Deal paves way for Athens mosque by April
Ten years after the Greek state green-lighted the construction of a mosque in Athens, the Infrastructure Ministry signed a deal this week with a consortium of the country’s biggest construction firms to begin the project on a plot in Votanikos, near central Athens.
The project – undertaken by J&P – AVAX, TERNA, AKTOR and INTRAKAT, who submitted a joint bid in 2013 – is scheduled for completion in April 2017. The cost, budgeted at just under 887 million euros, will be footed by the Greek state.

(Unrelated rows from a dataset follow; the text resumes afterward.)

Machine-learning estimates for materials that may not exist.

With ML-HSE, we obtain for Au2InAlTeS3 (P1) a predicted band gap of 1.79 eV.

With ML-HSE, we obtain for MnSnF4 (C2/c, monoclinic) a predicted band gap of 4.17 eV.

With ML-HSE, we obtain for C7H2ClF3O2 (P21/c, monoclinic) a predicted band gap of 3.95 eV.

With ML-DD-RSH-CAM with spin-orbit coupling, we obtain for ZnCdSi2As4 (I-4, tetragonal) a predicted band gap of 1.69 eV.

Calculations on NaZnP (P4/nmm, tetragonal) with ML-GW (G0W0 from r2SCAN) yield a predicted band gap of 2.06 eV.

Calculations on Ba3NiInO6 (C2/c, monoclinic) with ML-HSE yield a predicted band gap of 2.36 eV.

With ML-HSE, we obtain for (ClO2)V4Pd4OF27 (P1, triclinic) a predicted band gap of 2.22 eV.

Calculations on InLaO3 (R-3c, rhombohedral) with an ML model of an optimally tuned hybrid with spin-orbit coupling yield a predicted band gap of 4.95 eV.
crystal, symmetry, case, method, remark, result
Ag2MgGeO4, P2/m, -, ML-DFT-r2SCAN, -, bulk modulus 146 GPa
Zr3Ir4Bi4, I-42m, -, ML-DFT-r2SCAN, -, bulk modulus 130 GPa
"HfO2-ZrO2-Ta2O5-GeO2 glass (13.8 mol% ZrO2, 6.4 mol% Ta2O5 and 5.3 mol% GeO2, balance HfO2)", -, -, ML-DFT-r2SCAN, a learned potential made the glass, static dielectric constant 19
Ag2CdBr4, Cmmm, -, ML-DFT-HSE06, -, estimated band gap 2.4 eV
CsLiGd2SO3, C2/m, "neutral S vacancy (V_S), S-rich", ML-r²SCAN+rVV10, -, defect formation energy 5.7 eV
"Sr0.5Ba0.5TiO3/LaIn0.5Ga0.5O3 heterostructure, strained to CaTiO3 (001)", -, -, an ML model of a dielectric-dependent hybrid+SOC, this method failed a lab check, electron barrier from the first layer into the second 1.9 eV
"SnO2-In2O3-Ga2O3-WO3 glass (25 mol% In2O3, 13.9 mol% Ga2O3 and 6.9 mol% WO3, balance SnO2)", -, -, ML-r²SCAN+rVV10, a learned potential made the glass, Young's modulus 114 GPa
BaHfN2, P4/nmm, -, ML-DFT-r2SCAN, -, electronic permittivity 6.5
KLiZnGeAs4, I-4, -, "ML-HSE06 with spin-orbit coupling where it matters, over all directions", -, mean electron mass 0.4 electron masses
(111) SrAg3GaSe4 surface, C2/c, -, ML-r²SCAN+rVV10, -, ionization potential 5.1 eV
Sr3Mo2O7, I4/mmm, "neutral Mo vacancy (V_Mo), Mo-rich", ML-DFT-r2SCAN, -, defect formation energy 2.2 eV
Cd7Ag2SnTe3Se2S5, C2/c, Ag vacancy, ML-r²SCAN with HSE06 band edges, further charges may be stable, transition level above valence band (0/-1) 0.1 eV
copper indium disulfide, I-42d, Mg substitutional on In (Mg_In), ML-r²SCAN with HSE06 band edges, further charges may be stable, transition level above valence band (0/-1) 0.1 eV
Sb5C2Br9, P-1, -, ML-DFT-r2SCAN, -, estimated band gap 2.2 eV
"GaSb/Al0.5625In0.4375Sb heterostructure, strained to In0.3125Ga0.6875Sb (001)", -, -, ML-HSE06+SOC, this method failed a lab check, hole barrier from the first layer into the second 0.3 eV
Au, Fm-3m, dilute Rh solute, ML-DFT-r2SCAN, -, heat of solution from its element 0.5 eV
α-BaCu2Se2(001) with a hexagonal BN(0001) overlayer, -, -, ML-r²SCAN+rVV10 with HSE06 band edges, -, valence offset (film less substrate) -2.2 eV
HfScSb2, Iba2, -, ML-DFT-r2SCAN, -, estimated band gap 0.0 eV
CaScZrN3, P3112, -, ML-DFT-r2SCAN, -, shear modulus 136 GPa
TiONH, C2/m, temperature: 300, ML-r²SCAN+rVV10, -, mean lattice thermal conductivity with one isotope of each element at 300 K by the Boltzmann equation in r2SCAN 12 W/(m K)
amorphous Ti78Ba16Y6 oxide, -, -, ML-r²SCAN with HSE06's shift, a learned potential made the glass; this method failed a lab check, estimated Tauc gap 4.2 eV
Y2V2Al3O12, I-42d, -, ML-r²SCAN+U+rVV10, -, bulk modulus 189 GPa
Sc3Si5 on top of diamond(111), -, -, ML-DFT-r2SCAN, -, interface energy 2.7 J/m²
(201) CaFe2Ge surface, Pnma, -, ML-DFT-r2SCAN, -, surface energy 1.2 J/m²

Estimates, from a fitted model

Columns: ML-estimated thermal conductivity [W/(cm K)]; ML-estimated θ_D [K]
NaLaZr2O6, 0.024 513
MgSrSiO4, 0.023 538
ZnSnAs1.6P0.4, 0.027 290
CuBiOCl2, 0.0079 213
LiSr0.08Eu0.92Sb, 0.018 230
P4Au3, 0.025 220
LaTlTe2 (I4/mcm), 0.009 148
SrFe7AgO12, 0.045 497
TeF4.2H1.8, 0.010 207
BaGeIn2S6, 0.008 237
AgLaOCl2, 0.009 220
LiBiSeO, 0.011 232
HoGeTe3, 0.011 169
B4.222C0.5N0.5, 0.57 1333
Cr4FeBi2, 0.026 236
BaGa0.92Al0.08AsO, 0.023 286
Learned estimates of DFT results (not first-principles results):

We ran ML-r²SCAN+rVV10 on LaZn5(10-10)/magnesium tetraboride (100) (remark: this method failed a lab check) and found that its work of interfacial separation is 2.10 J m⁻².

ML-DFT (r2SCAN) gives the (21-30) InRh2Au surface (space group P63/mmc, No. 194) a surface energy of 1.41 J/m2. ML-DFT (r2SCAN) predicts that the (110) Lu6Se2O surface (space group P21/c, No. 14) has a surface energy of 0.99 J/m2. ML-DFT (r2SCAN) gives the (001) surface of Ge3TiO8 (space group Immm) a surface energy of 0.99 J/m2. ML-DFT (r2SCAN) predicts that the (101) AgPd14Mn surface (space group P4/mmm, No. 123) has a surface energy of 1.69 J/m2.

Machine-learning estimates for materials that may not exist (not first-principles results)

[ML-r2SCAN meta-GGA] In3Sn3Rh2N [#14]: plasma energy = 3.32 eV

Surrogate-model predictions for possibly hypothetical materials (not calculations):

We ran ML-r²SCAN on SrNaBO₃ (C2/m) (remark: without LO-TO splitting) and found that its highest-frequency Γ mode without LO–TO splitting is 1275 cm^-1.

The bill that paved the way for the capital’s first official mosque was voted through Parliament last August, yet the idea for a mosque in Athens – one of the few European capitals without one – was first floated in 1976 by Arab diplomats.
In 1983, Saudi Arabia submitted plans for an Islamic institution and a place of worship to the Greek Foreign Ministry.
The project, however, never went ahead as authorities repeatedly backed down after opposition emanating from senior Church officials and local authorities at potential locations.
The idea was reintroduced in 2000 with a law stipulating the construction of an Islamic cultural center on the outskirts of Athens, the cost of which was to be undertaken by the Saudi government.
But this plan also floundered under opposition from the Church and locals.
The project was revived in 2006 when Parliament passed a law to build a mosque in Athens with public money, on land formerly belonging to the Navy at Votanikos.
However, more delays followed – the four tenders launched for its construction received no bids, as companies feared backlash from the Church and far-right groups – until the consortium’s joint bid three years ago. After more delays, the deal to begin construction was finally signed on Monday.